#### [Exercise instructions]
In how many lines of the records does the string "cell" appear? State only the number.

#### [Saved data entries]
N 2.05 -3.712 -11.369
N 4.776 -3.162 -11.37
Si 7.697 -18.061 -9.673
Si 4.942 -16.73 -9.696
Si 5.998 -11.089 -9.713
Si 0.501 -11.042 -9.734
Si 3.262 -9.757 -9.719
Si 8.753 -9.794 -9.699
Si 2.204 -4.108 -9.707
Si 10.484 -16.886 -9.647
N 5.253 -15.091 -9.46
C 5.455 -13.905 -9.471
N 0.13 -12.681 -9.461
C 8.22 -6.97 -9.466
C 2.743 -6.931 -9.475
N 2.561 -5.739 -9.454
N 10.929 -15.244 -9.439
N 5.649 -12.716 -9.424
N 8.416 -8.161 -9.444
N 2.933 -8.12 -9.431
N 8.01 -5.784 -9.447
N 2.023 -10.697 -8.968
N 7.504 -10.726 -8.96
N 10.244 -10.231 -8.955
N 4.777 -10.127 -8.966
N 0.691 -3.741 -8.953
N 6.17 -17.68 -8.942
N 8.933 -17.138 -8.927
N 3.431 -3.169 -8.941
N 7.892 -15.092 -7.389
Si 8.717 -16.609 -7.271
Si 2.192 -11.079 -7.302
Si 7.671 -11.101 -7.283
Si 4.941 -9.761 -7.293
Si 10.419 -9.821 -7.277
Si 0.534 -4.126 -7.285
Si 6.025 -4.108 -7.261
Si 3.27 -2.804 -7.269
C 7.977 -13.905 -7.208
C 2.734 -13.906 -7.066
N 2.579 -12.711 -7.062
C 5.482 -6.937 -7.057
N 2.888 -15.102 -7.016
N 8.043 -12.713 -6.99
N 5.319 -8.133 -7.035
N 0.168 -5.756 -7.035
N 5.639 -5.743 -7.024
N 3.424 -10.122 -6.556
N 7.525 -17.665 -6.511
N 0.682 -10.739 -6.538
N 6.153 -10.728 -6.538
N 8.889 -10.15 -6.535
N 2.044 -3.771 -6.527
N 4.779 -3.165 -6.517
Si 0.54 -11.109 -4.859
Si 6.019 -11.106 -4.865
Si 3.278 -9.793 -4.873
Si 2.202 -4.157 -4.856
Si 4.935 -16.753 -4.835
N 0.19 -12.757 -4.663
N 5.287 -15.121 -4.571
C 5.488 -13.932 -4.621
N 5.693 -12.745 -4.615
N 2.941 -8.16 -4.606
C 2.764 -6.971 -4.642
N 2.596 -5.778 -4.624
C 0.036 -0.024 -4.639
N 2.06 -10.743 -4.155
N 6.15 -17.722 -4.092
N 4.788 -10.162 -4.115
N 0.682 -3.837 -4.102
N 3.42 -3.206 -4.101
N 2.889 -12.775 -2.551
Si 2.241 -11.202 -2.487
C 2.876 -13.965 -2.366
Si 0.53 -4.235 -2.422
Si 3.252 -2.858 -2.421
N 2.9 -15.162 -2.196
C 0.091 -7.082 -2.196
N 0.196 -5.873 -2.189
N 0.719 -11.002 -1.785
N 2.043 -3.84 -1.674

A periodic cell (C24GeN96Si47, charge -2), relaxed in r2SCAN:
168
Lattice="0 -13.9259 0 0 0 -14.5487 10.9346 -6.963 -7.2743" pbc="T T T"
N 10.721 -8.153 -21.487
N 10.219 -17.147 -21.079
Si 10.381 -16.759 -19.457
Si 7.648 -18.115 -19.381
Si 8.736 -9.786 -19.426
N 10.676 -15.101 -19.159
C 10.91 -13.92 -19.174
N 8.335 -8.175 -19.124
C 8.134 -6.984 -19.111
N 7.884 -5.811 -18.951
N 10.243 -10.149 -18.655
N 8.882 -17.147 -18.646
N 7.525 -10.758 -18.65
Si 8.734 -16.746 -16.992
Si 7.684 -11.092 -16.974
Si 10.403 -9.753 -16.996
Si 4.954 -9.748 -16.992
Si 5.973 -4.111 -16.963
N 5.376 -8.121 -16.782
N 8.365 -15.109 -16.739
C 8.21 -13.914 -16.741
N 8.055 -12.718 -16.678
N 10.777 -8.125 -16.742
C 5.467 -6.92 -16.74
N 5.554 -5.719 -16.637
N 7.498 -17.682 -16.226
N 10.247 -17.092 -16.228
N 6.172 -10.714 -16.233
N 3.444 -10.088 -16.246
N 8.898 -10.112 -16.227
N 4.764 -3.114 -16.235
Si 7.647 -18.026 -14.553
Si 4.914 -16.667 -14.565
Si 10.404 -16.734 -14.555
Si 6.008 -11.036 -14.551
Si 3.279 -9.729 -14.558
Si 8.749 -9.745 -14.553
Ge 0.503 -11.665 -14.506
Si 2.204 -4.094 -14.542
N 2.995 -8.063 -14.384
N 10.775 -15.1 -14.304
N 5.302 -15.042 -14.314
C 10.927 -13.904 -14.331
C 5.455 -13.847 -14.316
N 5.616 -12.654 -14.255
N 8.379 -8.115 -14.294
C 2.808 -6.879 -14.334
C 8.184 -6.925 -14.315
N 7.987 -5.736 -14.276
N 2.644 -5.687 -14.223
N 6.137 -17.63 -13.818
N 8.887 -17.086 -13.81
N 2.137 -10.658 -13.775
N 7.537 -10.717 -13.81
N 10.261 -10.105 -13.801
N 4.838 -10.025 -13.814
N 0.687 -3.782 -13.809
N 3.406 -3.084 -13.803
Si 8.737 -16.733 -12.127
Si 7.676 -11.087 -12.137
Si 2.229 -11.016 -12.149
Si 10.414 -9.778 -12.112
Si 4.959 -9.715 -12.127
Si 0.534 -4.139 -12.141
Si 5.971 -4.078 -12.15
Si 3.244 -2.736 -12.122
N 5.545 -5.699 -11.954
N 8.381 -15.099 -11.891
C 8.198 -13.91 -11.908
C 2.731 -13.847 -11.852
N 8.012 -12.719 -11.873
C 5.453 -6.899 -11.909
N 2.898 -15.045 -11.809
N 2.581 -12.654 -11.808
N 10.797 -8.157 -11.836
N 5.352 -8.098 -11.808
N 0.205 -5.769 -11.843
N 7.483 -17.662 -11.398
N 10.241 -17.106 -11.386
N 0.709 -10.679 -11.379
N 6.168 -10.707 -11.389
N 8.904 -10.156 -11.38
N 3.457 -10.074 -11.358
N 2.043 -3.739 -11.382
N 4.764 -3.119 -11.38
Si 7.64 -18.129 -9.741
Si 10.41 -16.831 -9.672
Si 4.94 -16.734 -9.697
Si 0.548 -11.067 -9.724
Si 6.002 -11.102 -9.722
Si 8.737 -9.826 -9.693
Si 3.294 -9.746 -9.689
N 7.844 -5.872 -9.744
Si 2.199 -4.111 -9.714
C 8.1 -7.036 -9.588
C 10.914 -13.981 -9.46
C 0.015 -13.894 -9.493
C 5.447 -13.92 -9.479
N 5.562 -12.721 -9.511
N 8.304 -8.22 -9.47
N 2.563 -5.74 -9.454
N 10.664 -15.159 -9.419
N 5.325 -15.117 -9.387
N 0.19 -12.702 -9.448
N 2.941 -8.119 -9.379
C 2.753 -6.93 -9.45
N 6.139 -17.729 -8.957
N 8.885 -17.249 -8.96
N 7.52 -10.816 -8.96
N 2.058 -10.707 -8.955
N 0.688 -3.751 -8.957
N 3.417 -3.155 -8.954
N 10.241 -10.197 -8.948
N 4.807 -10.126 -8.948
Si 8.741 -16.86 -7.279
Si 7.676 -11.187 -7.279
Si 2.211 -11.076 -7.283
Si 4.975 -9.787 -7.272
Si 10.397 -9.747 -7.266
Si 5.979 -4.159 -7.275
Si 0.528 -4.118 -7.285
Si 3.257 -2.803 -7.278
N 8.283 -15.213 -7.151
C 8.146 -14.02 -7.107
C 2.731 -13.904 -7.053
N 9.081 -6.321 -7.099
N 2.877 -15.101 -7.02
N 7.992 -12.821 -7.013
N 2.586 -12.708 -7.029
N 5.384 -8.177 -6.974
C 9.85 -7.224 -7.041
C 5.466 -6.974 -7.038
N 5.517 -5.77 -7.042
N 0.144 -5.745 -7.025
N 7.463 -17.739 -6.497
N 6.156 -10.799 -6.533
N 0.696 -10.724 -6.532
N 8.878 -10.221 -6.529
N 3.442 -10.119 -6.545
N 2.04 -3.772 -6.53
N 4.764 -3.169 -6.532
Si 4.926 -16.738 -4.856
Si 3.289 -9.772 -4.869
Si 2.2 -4.135 -4.853
Si 0.546 -11.088 -4.848
Si 6.014 -11.11 -4.849
N 5.285 -15.108 -4.604
C 0.026 -13.924 -4.619
C 5.459 -13.916 -4.604
N 0.196 -12.733 -4.633
N 2.926 -8.142 -4.605
C 2.763 -6.95 -4.635
N 2.603 -5.756 -4.61
N 5.627 -12.725 -4.54
N 6.13 -17.696 -4.089
N 2.079 -10.738 -4.137
N 4.803 -10.123 -4.119
N 0.686 -3.805 -4.101
N 3.406 -3.156 -4.109
Si 2.22 -11.075 -2.439
Si 0.532 -4.185 -2.416
Si 3.237 -2.786 -2.433
N 2.842 -15.098 -2.175
C 2.771 -13.892 -2.219
N 2.723 -12.689 -2.222
N 0.227 -5.832 -2.182
N 0.709 -10.813 -1.76
N 2.049 -3.783 -1.681

A periodic cell (C12GeN48Si23), relaxed in HSE06:
84
Lattice="10.9346 0 0 5.4673 -6.963 -7.2743 5.4673 6.963 -7.2743" pbc="T T T"
C 10.897 -0.058 -14.261
C 16.389 0.015 -14.33
N 13.823 -1.175 -11.899
N 19.303 -1.183 -11.895
C 13.672 0.014 -11.858
C 19.135 0.004 -11.901
N 18.96 1.188 -11.854
N 13.52 1.2 -11.765
Si 7.695 -4.168 -9.728
Si 13.147 -4.137 -9.701
Si 10.407 -2.806 -9.703
Si 15.88 -2.833 -9.719
Si 11.464 2.832 -9.706
Si 16.935 2.787 -9.714
Si 8.714 4.129 -9.688
Si 14.215 4.156 -9.695
C 10.928 0.014 -9.471
C 16.425 -0.032 -9.474
N 16.565 1.156 -9.476
N 10.75 -1.171 -9.445
N 16.287 -1.223 -9.419
N 11.103 1.2 -9.445
N 17.084 -3.858 -9.037
N 11.635 -3.763 -8.952
N 8.895 -3.191 -8.954
N 12.975 3.207 -8.957
N 15.716 3.736 -8.955
N 10.24 3.788 -8.953
N 14.374 -3.184 -8.944
N 7.51 3.142 -8.947
Ge 5.96 -4.19 -7.26
Si 11.471 -4.134 -7.278
Si 8.744 -2.835 -7.274
Si 14.175 -2.779 -7.278
Si 7.684 2.787 -7.272
Si 13.146 2.845 -7.285
Si 15.902 4.104 -7.29
Si 10.402 4.158 -7.282
N 13.707 -1.17 -7.074
C 13.625 0.027 -7.074
N 5.432 5.713 -7.098
N 11.076 -5.759 -7.029
N 8.305 -1.221 -7.023
C 8.202 -0.026 -7.043
N 8.094 1.168 -7.012
N 13.534 1.221 -7.027
N 10.764 5.79 -7.034
N 5.405 -5.832 -6.794
N 7.584 -3.845 -6.503
N 12.987 -3.787 -6.529
N 10.267 -3.151 -6.529
N 15.683 -3.057 -6.499
N 6.165 3.128 -6.524
N 11.633 3.204 -6.535
N 8.889 3.783 -6.536
N 14.378 3.801 -6.54
Si 13.141 -4.147 -4.854
Si 11.472 2.832 -4.864
Si 8.733 4.158 -4.865
Si 14.212 4.153 -4.866
Si 7.69 -4.142 -4.821
Si 4.921 -2.781 -4.818
Si 10.417 -2.8 -4.85
Si 6.009 2.819 -4.842
N 10.807 -1.177 -4.585
C 10.947 0.013 -4.629
N 11.087 1.204 -4.623
N 5.266 -1.164 -4.48
C 5.456 0.017 -4.544
N 5.642 1.2 -4.548
N 6.158 -3.763 -4.109
N 11.625 -3.786 -4.107
N 3.413 -3.185 -4.086
N 8.901 -3.15 -4.097
N 7.521 3.196 -4.1
N 12.999 3.174 -4.124
N 4.789 3.797 -4.107
N 10.25 3.803 -4.122
N 2.842 -1.213 -2.15
C 2.731 -0.021 -2.193
C 8.229 0.01 -2.184
N 2.617 1.173 -2.183
N 8.039 1.193 -2.184
N 8.423 -1.173 -2.133

A periodic cell (C12GeN48Si23, charge -1, net moment 1 μB), relaxed in HSE06:
84
Lattice="10.9346 0 0 5.4673 -6.963 -7.2743 5.4673 6.963 -7.2743" pbc="T T T"
C 16.372 0.025 -14.353
C 10.944 -0.178 -13.722
N 11.003 0.924 -13.242
N 13.764 -1.163 -11.96
N 19.389 -1.17 -11.904
C 19.115 -0.002 -11.915
N 18.815 1.158 -11.873
C 13.693 0.03 -11.842
N 13.632 1.218 -11.666
Si 7.678 -4.127 -9.75
Si 13.173 -4.119 -9.712
Si 10.42 -2.813 -9.723
Si 15.896 -2.777 -9.727
Si 11.489 2.835 -9.708
Si 16.94 2.858 -9.721
Si 8.742 4.139 -9.712
Si 14.216 4.172 -9.703
N 10.744 -1.165 -9.497
N 16.177 -1.124 -9.484
C 10.937 0.018 -9.497
C 16.369 0.056 -9.5
N 16.549 1.241 -9.462
N 11.122 1.202 -9.435
N 17.135 -3.703 -9.065
N 11.658 -3.747 -8.968
N 8.925 -3.216 -8.971
N 14.385 -3.159 -8.965
N 7.524 3.177 -8.96
N 13.003 3.191 -8.954
N 10.261 3.796 -8.959
N 15.733 3.82 -8.964
Ge 5.91 -4.484 -7.28
Si 11.468 -4.117 -7.298
Si 8.698 -2.888 -7.289
Si 14.222 -2.815 -7.281
Si 7.694 2.769 -7.296
Si 13.162 2.83 -7.283
Si 15.925 4.133 -7.279
Si 10.406 4.159 -7.289
N 11.071 -5.751 -7.085
N 8.255 -1.254 -7.062
N 13.783 -1.186 -7.061
C 8.192 -0.057 -7.096
C 13.652 0.004 -7.062
N 8.132 1.145 -7.083
N 13.509 1.196 -7.01
N 5.457 5.707 -7.019
N 10.733 5.801 -7.024
N 7.572 -3.913 -6.512
N 12.983 -3.786 -6.543
N 15.702 -3.164 -6.516
N 10.254 -3.144 -6.549
N 6.169 3.078 -6.545
N 11.644 3.215 -6.547
N 8.894 3.767 -6.548
N 14.394 3.783 -6.55
Si 13.133 -4.147 -4.866
Si 4.945 -2.843 -4.862
Si 10.408 -2.769 -4.875
Si 6.031 2.784 -4.855
Si 11.474 2.874 -4.867
Si 8.731 4.177 -4.884
Si 14.242 4.152 -4.884
Si 7.706 -4.16 -4.834
N 10.766 -1.128 -4.656
C 10.922 0.061 -4.654
N 5.23 -1.188 -4.586
C 5.472 -0.017 -4.582
N 11.071 1.25 -4.604
N 5.707 1.16 -4.518
N 13.016 3.191 -4.159
N 6.199 -3.741 -4.088
N 11.636 -3.717 -4.115
N 3.442 -3.237 -4.095
N 8.908 -3.129 -4.108
N 7.541 3.189 -4.117
N 4.811 3.768 -4.124
N 10.257 3.866 -4.146
N 2.902 -1.189 -2.228
N 8.347 -1.168 -2.161
C 2.718 -0.003 -2.25
C 8.215 0.024 -2.191
N 2.53 1.18 -2.226
N 8.074 1.214 -2.168

A periodic cell (C12GeN48Si23, charge -2), relaxed in HSE06:
84
Lattice="10.9346 0 0 5.4673 -6.963 -7.2743 5.4673 6.963 -7.2743" pbc="T T T"
C 16.371 0.027 -14.383
C 10.878 -0.407 -13.334
N 10.925 0.353 -12.438
N 13.805 -1.141 -11.975
N 19.208 -1.212 -11.871
C 19.048 -0.023 -11.916
C 13.717 0.053 -11.875
N 18.801 1.151 -11.902
N 13.688 1.244 -11.717
Si 7.654 -4.121 -9.757
Si 13.157 -4.101 -9.735
Si 10.4 -2.792 -9.739
Si 15.892 -2.777 -9.734
Si 11.488 2.828 -9.732
Si 16.925 2.879 -9.729
Si 8.741 4.145 -9.736
Si 14.21 4.187 -9.725
N 10.737 -1.155 -9.487
N 16.151 -1.108 -9.509
C 10.933 0.028 -9.493
C 16.355 0.07 -9.51
N 16.542 1.255 -9.46
N 11.125 1.209 -9.386
N 17.118 -3.705 -9.078
N 11.64 -3.738 -8.992
N 8.909 -3.206 -8.99
N 14.371 -3.153 -8.984
N 7.515 3.196 -8.977
N 12.999 3.203 -8.976
N 10.256 3.794 -8.983
N 15.724 3.85 -8.98
Ge 5.869 -4.645 -7.345
Si 11.463 -4.108 -7.319
Si 8.691 -2.878 -7.302
Si 14.223 -2.811 -7.292
Si 7.668 2.803 -7.307
Si 13.153 2.838 -7.303
Si 10.401 4.159 -7.313
Si 15.907 4.227 -7.292
N 11.054 -5.747 -7.118
N 8.312 -1.218 -7.099
N 13.73 -1.185 -7.098
C 8.188 -0.027 -7.112
C 13.621 0.007 -7.091
N 8.067 1.171 -7.079
N 5.362 5.811 -7.084
N 10.748 5.8 -7.058
N 13.499 1.202 -7.033
N 12.977 -3.789 -6.561
N 10.26 -3.134 -6.568
N 6.151 3.133 -6.565
N 11.632 3.218 -6.561
N 8.891 3.779 -6.565
N 14.375 3.786 -6.563
N 7.569 -3.876 -6.536
N 15.697 -3.137 -6.546
Si 13.131 -4.152 -4.884
Si 7.703 -4.143 -4.878
Si 4.946 -2.841 -4.905
Si 10.404 -2.773 -4.891
Si 6.006 2.816 -4.885
Si 11.462 2.868 -4.88
Si 8.728 4.195 -4.9
Si 14.207 4.15 -4.9
N 10.787 -1.136 -4.661
C 10.906 0.056 -4.672
N 5.254 -1.18 -4.583
C 5.461 -0.002 -4.605
N 5.662 1.186 -4.569
N 11.016 1.25 -4.64
N 13.012 3.144 -4.18
N 10.251 3.866 -4.159
N 6.194 -3.744 -4.113
N 11.631 -3.719 -4.13
N 3.44 -3.235 -4.116
N 8.901 -3.114 -4.127
N 7.522 3.212 -4.14
N 4.788 3.795 -4.141
N 2.917 -1.18 -2.25
N 8.301 -1.156 -2.206
C 2.709 0.004 -2.247
C 8.19 0.037 -2.223
N 2.513 1.185 -2.21
N 8.054 1.228 -2.203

#### [Answer box]
4